To examine the impact of Smartphonatics, Aite and ACI conducted a survey of 4,200 consumers in 14 countries across the Americas, EMEA and Asia Pacific. The resulting report analyzes the differences in Smartphonatic behavior globally, and the continued development of mobile payment and mobile banking.
Some key findings include:
India has the greatest percentage of Smartphonatics (60%), while the U.S. lags behind (20%)
The majority of Smartphonatics (36%) are Gen Yers (ages 20 to 31); Gen Xers (ages 32 to 46) comprise 32% of the group; In the U.S. the combined total is slightly higher: Gen Yers, 47% and Gen Xers, 30%
Globally, 70% of Smartphonatics have used their smartphone to make a payment in the last 6 months; and 80% have used their device for banking
U.S. Smartphonatics Embrace Mobile Payment Although the total percentage of Smartphonatics is lower in the U.S., adoption of mobile payment and mobile banking is higher than the global average: 81% have used their mobile phone to make a payment in the last 6 months and 84% have used their phone for banking.

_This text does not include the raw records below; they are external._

First-principles data

crystal, system, theory, remark, result
bond scission of adsorbed CH2CH2CH2C that gives CHCH2CH2C* and H* on ruthenium (0001), -, harmonic transition-state theory on optB88-vdW//rev-vdW-DF2, the same calculation in rev-vdW-DF2 missed its lab check on barriers, "log10(kf/s⁻¹) at 200 °C 9.5; log10(kf/s⁻¹) at 300 °C 10.1; log10(kf/s⁻¹) at 400 °C 10.6; log10 of the site-normalized backward rate constant in s⁻¹ at unit coverages, 300 °C 7.5"
surface decomposition of Si3H8* to SiH3SiH2SiH2* + H* on the Si termination of TiSi2(111) in the C54 phase, -, harmonic transition-state theory on rev-vdW-DF2, this method missed its lab check on barriers; it probably has a faster way to split, "log10(kf/s⁻¹) at 200 °C 11.2; log10(kf/s⁻¹) at 300 °C 11.5; log10(kf/s⁻¹) at 400 °C 11.7; log10 of the site-normalized backward rate constant in s⁻¹ at unit coverages, 300 °C 8.3; log10 of the reactive sticking coefficient at 300 °C -0.2"
the reaction Rh(cod)(Cp)* + O* → Rh(cyclo[CCHCHCHCH])(cod)* + OH* on Rh(111) precovered with 5.1 O per nm², "1.57 nm² cell, cod: 1,5-cyclooctadiene", harmonic transition-state theory on rev-vdW-DF2, "this method missed its lab check on clean surfaces' barriers; the barrier may be too high, as the path starts above the reactants' lowest state; a lower path, on which other bonds change too, may exist; may be too fast, as any rise to the separated fragments isn't counted", "log10 k_fwd (s⁻¹ per site, unit coverages) at 200 °C 0.0; log10 k_fwd (s⁻¹ per site, unit coverages) at 300 °C 2.2; log10 k_fwd (s⁻¹ per site, unit coverages) at 400 °C 3.8"
bond scission of adsorbed SiF(CH3)2 that gives Si(CH3)2* and F* on molybdenum (110), -, harmonic transition-state theory on RPBE//rev-vdW-DF2, -, "log10(kf/s⁻¹) at 200 °C 7.2; log10(kf/s⁻¹) at 300 °C 8.3; log10(kf/s⁻¹) at 400 °C 9.0; log10 of the site-normalized backward rate constant in s⁻¹ at unit coverages, 300 °C 8.7"
dissociation step *CF3C(O)CCO → *CC(CF3)O + *CO on the (211) facet of Ir, -, harmonic transition-state theory on RPBE//rev-vdW-DF2, -, "log10(kf/s⁻¹) at 200 °C 7.1; log10(kf/s⁻¹) at 300 °C 8.3; log10(kf/s⁻¹) at 400 °C 9.2; log10 of the site-normalized backward rate constant in s⁻¹ at unit coverages, 300 °C -5.1"
"decomposition SiH3F* → SiH2F* + H* over MnP-structured RhSi (011), Si termination, axes b < a < c", -, harmonic transition-state theory on r²SCAN+rVV10//rev-vdW-DF2, the same calculation in rev-vdW-DF2 missed its lab check on barriers; no saddle was found on the path, "log10(kf/s⁻¹) at 200 °C 9.5; log10(kf/s⁻¹) at 300 °C 10.5; log10(kf/s⁻¹) at 400 °C 11.2; log10 of the site-normalized backward rate constant in s⁻¹ at unit coverages, 300 °C 2.9; log10 of the reactive sticking coefficient at 300 °C 0.0"
surface reaction AlH(CH3)2I* + TaI4* ⟶ Ta(CH3)I4* + AlH(CH3)I* on the Al-terminated Al3Ta(110) slab, -, harmonic transition-state theory on optB88-vdW//rev-vdW-DF2, "the same calculation in rev-vdW-DF2 missed its lab check on barriers; a lower path, on which other bonds change too, may exist; no saddle, as the path falls straight to the products", "log10 k_fwd (s⁻¹ per site, unit coverages) at 200 °C -7.0; log10 k_fwd (s⁻¹ per site, unit coverages) at 300 °C -3.9; log10 k_fwd (s⁻¹ per site, unit coverages) at 400 °C -1.7; log10 of the site-normalized backward rate constant in s⁻¹ at unit coverages, 300 °C 3.7"
AlCl2I* -> AlCl2* + I* on γ-TiAl(110) with Al termination, -, harmonic transition-state theory on RPBE//rev-vdW-DF2, the saddle is mainly another motion than the bond's breaking, "log10(kf/s⁻¹) at 200 °C 11.5; log10(kf/s⁻¹) at 300 °C 11.7; log10(kf/s⁻¹) at 400 °C 11.8; log10 of the site-normalized backward rate constant in s⁻¹ at unit coverages, 300 °C 10.7; log10 of the reactive sticking coefficient at 300 °C 0.0"
reaction CH* → C* + H* on Mo/N-terminated β-Mo2N(001), -, harmonic transition-state theory on optB88-vdW//rev-vdW-DF2, the same calculation in rev-vdW-DF2 missed its lab check on barriers, "log10(kf/s⁻¹) at 200 °C 7.8; log10(kf/s⁻¹) at 300 °C 8.7; log10(kf/s⁻¹) at 400 °C 9.3; log10 of the site-normalized backward rate constant in s⁻¹ at unit coverages, 300 °C 6.3"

The majority of Smartphonatics are using the phone’s web browser for payment, but 51% have accessed PayPal or another application. If they have not used their phone for mobile payments, it’s most likely because their phone isn’t set up properly (64%).
ACI Worldwide and Aite Group announced the study during a recent event in New York. During the event, Ron Shevlin, Senior Analyst for Aite and Ralph Dangelmaier, President, Global Markets and Services for ACI shared the results and discussed issues around mobile payment adoption.